Weehawken Women’s Club President Carol Kravitz knows how to work a grocery store.
She’s got local markets and discount food clubs practically mapped out in her mind, and during times when a single bag of groceries can run around $30, maximizing a dollar is a huge asset.
Fortunately for the North Hudson Community Action Corporation (NHCAC), Kravitz is an expert shopper.
“The New Jersey food bank shelves [which provide food for needy people] have been severely depleted,” she said. “During an average year, they will give out between 20 and 25 million pounds of food. Last year, they gave out 39 million.”
When Kravitz found out about the crisis from the N.J. State Federation of Women’s Clubs (NJSFWC) of General Federation of Women’s Clubs, she and the Weehawken chapter immediately decided to join the cause. At the outset of the first of three designated collection days at the Senior Nutrition Center, the club had already amassed around $550 worth of donations for food.
“We hope enough people will come by to support those in need in our community.” – Eileen Turner
The NJSFWC’s goal with their “Peanut Butter, Jelly and Beans” food drive is to gather one million pounds for pantries across the state between April and June.
“We hope enough people will come by to support those in need in our community,” Turner said. “There couldn’t be a better cause.”
Fulfilling a need
“North Hudson [Community Action Corporation] is really ecstatic that the Women’s Club has chosen us for distribution of their efforts to collect food for those who need it,” NHCAC Program Director and Weehawken Women’s Club member Rosemary Lavagnino said. “The club’s purpose merges with ours with its efforts to address social and health issues that affect children and families in our community.”
Lavagnino became involved with the club in 1990 and both her role with the NHCAC an as a Weehawken Councilwoman has helped her see beyond her immediate area and grasp the concerns of the region as a whole more fully, she explained.
The NCHAC set up food banks around four years ago after years of distributing food vouchers to fulfill a growing need in the community, and she hopes to see many more alliances form with local nonprofit groups in the future.

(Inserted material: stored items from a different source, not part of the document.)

Estimates, from a fitted model

Columns: ML-estimated formation enthalpy per atom [eV/atom]; ML-estimated thermal conductivity [W/(m K)]; ML-estimated shear modulus G [GPa]
Ho4As3 (I-43d) = -1.4 2.78 43.9
Al0.88B0.12N = -1.6 11.2 130
monoclinic Zn2Te3S8 (C2/c, #15) = -0.28 1.22 13.4
HoISe = -1.9 1.95 14.2
NbTeI3F6 (P21/c) = -1.9 0.86 7.6
orthorhombic INd3O4 (Cmcm, #63) = -3.5 2.78 35.9
Na2Ho = 0.08 29.6 5.5
Er2BN3 = -1.6 4.65 69
Eu3SiS = -1.3 1.23 25.9
PbZr0.82Ti0.18O3 = -2.7 1.36 47.3
Co0.01O2Ti0.99 (I41/amd) = -3.2 10.4 66
Co2HfF8 = -3.0 2.05 34.2
TbTeBr = -1.8 1.45 14.6
CuF3 = -1.6 4.96 31.0
K3LaBr6 = -2.1 0.71 6.7
Si3Ca = -0.29 18.1 48.3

ML-r2SCAN+rVV10 predicts that B24H42As2O2Pb (P-1) has an electron density of states mass of 4.5 m_e. ML-r2SCAN+rVV10 predicts that C6H10O5 (P21) has an electron density of states mass of 7.4 m_e. ML-r2SCAN+rVV10 predicts that In₄(Ge₂S₆)₃ (P2₁/c) has an electron density of states mass of 0.46 m_e. ML-r²SCAN gives BaYAgSe3 (Cmcm) an electron density of states mass of 0.79 m_e.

“We’re seeing people who didn’t need help before,” Lavagnino said. “Money only stretches so far because in our area, living expenses are so high but wages aren’t necessarily enough.”
She went on to say that in 2011, the NHCAC helped over 4,000 clients meet their food requirements, and so far this year there are 40 percent more.

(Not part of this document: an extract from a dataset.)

Properties predicted by machine learning for known or invented materials.

Task: estimate the ML-r2SCAN result for amorphous Sn88Si12 oxide (remark: a learned potential made the glass).
Answer: static dielectric constant 14

Q: What does ML-r2SCAN give for amorphous zirconium silicon oxynitride (Zr₀.₇₃Si₀.₂₇O₁.₁₇₂N₀.₅₅₂) (remark: a learned potential made the glass)?
A: The static dielectric constant is 21.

“People are out of work, people are losing their homes, or people have jobs that don’t cover their expenses,” Kravitz said. “Normally we have two-year food collection projects, but this one was so urgent we have condensed it into three months to try to collect as many pounds of food as we can.”
A history of giving back
“They were ladies who lunched,” Kravitz said of the original women’s club members who began their crusade of charity in 1894. “Women couldn’t vote, they didn’t have cars, there were no telephones, and yet together they were able to accomplish so much.”
As the largest non-denominational volunteer organization in the state, the NJSFWC founded the N.J. College for Women – known now as Douglass Residential College as part of Rutgers in New Brunswick – which serves as the current NJSFWC headquarters. The General Federation of Women’s Clubs, which NJSFWC is a part of, established 75 percent of all libraries in the U.S., helped to pass the Pure Food and Drugs Act, supported the first child labor laws, and played a large role in the fight for gender equality and women’s rights.

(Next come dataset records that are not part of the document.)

LaY₃Pd₆Pt₂Au₄ (No. 164) by ML-DFT-r2SCAN -> interband imaginary permittivity ε″ at 1.25 eV 26.5
CaSc₂F₈ (No. 5) by ML-DFT-r2SCAN -> maximum TSM electromechanical coupling k² 4.9 %
YMn₂Si₆Ir₁₂ (No. 136) by ML-DFT-r2SCAN -> best-axis ρλ 25.4 ×10⁻¹⁶ Ω m²
YPt₂Zn₃ (No. 191) by ML-DFT-r2SCAN -> elastic stiffness C13 101 GPa
Sr₄TiIn₄Ge₃O₁₈ (No. 82) by ML-r2SCAN + SOC -> valence-band spin-splitting coefficient α 0.0659 eV Å
glassy S₂₅Ge₄Te₇₁ by ML-r2SCAN+rVV10 (remark: a learned potential made the glass) -> average coordination number Z 2.2
SrAl₁₆FeNi₂₁ (No. 123) by ML-DFT-r2SCAN -> cohesive energy 4.69 eV/atom
BaCdMgTeO₆ (No. 216) by ML-DFT-r2SCAN -> specific heat at constant volume at 298 K 0.399 kJ/(kg K)
MgGaSb (No. 5) by ML-r2SCAN+rVV10 -> interband imaginary permittivity ε″ at 5 eV 7.42
K₅TmO₄ (No. 59) by ML-DFT-r2SCAN -> maximum longitudinal phonon frequency at the Gamma point 545 1/cm
Ag2Cu3F10 (P1) by ML-r2SCAN+U -> estimated minimum direct energy gap 0.51 eV
ZnAl₄P₂Se₄ (No. 21) by ML-r2SCAN and HSE06 -> highest figure of merit for piezoelectric energy harvesting 0.09 GPa
Y₃N₂S₆ (No. 176) by ML-DFT-r2SCAN -> bulk modulus B 61 GPa
CrHg₂H₅O₄F₃ (No. 14) by ML-r2SCAN+rVV10 -> θ_D (from mean phonon frequency) 1403 K
La₂PtAgGe₄ (No. 38) by ML-DFT-r2SCAN -> root mean square (RMS) electron velocity on the Fermi surface 5.55 ×10⁵ m/s
Ag₂OsF₇ (No. 227) by ML-DFT-r2SCAN -> cohesive energy 3.66 eV/atom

“These are things we take for granted now,” Turner said. “But women 100 years ago had to fight for them.”
The NJSFWC continues to champion issues such as homelessness and domestic and child abuse, and to provide and organize school programs and scholarships.
“Washington is very responsive to women’s club’s issues,” Kravitz explained, “Because women speak softly, but carry a lot of clout.”
The Weehawken Women’s Club is optimistic that the community will rally around “Operation Peanut Butter, Jelly and Beans” and requests that those who can come forward and participate in the remaining two food drives.
Donations may be made June 23 between noon and 5 p.m. at the Pathmark Tower Plaza Mall located on Park Avenue; and on June 26 between 4 and 8 p.m., donations may be made at three locations: the Weehawken Elk’s Lodge located at 50th Street and Boulevard East, the Senior Nutrition Center located at 201 Highwood Ave., and the Community Room located at 525 Gregory Ave.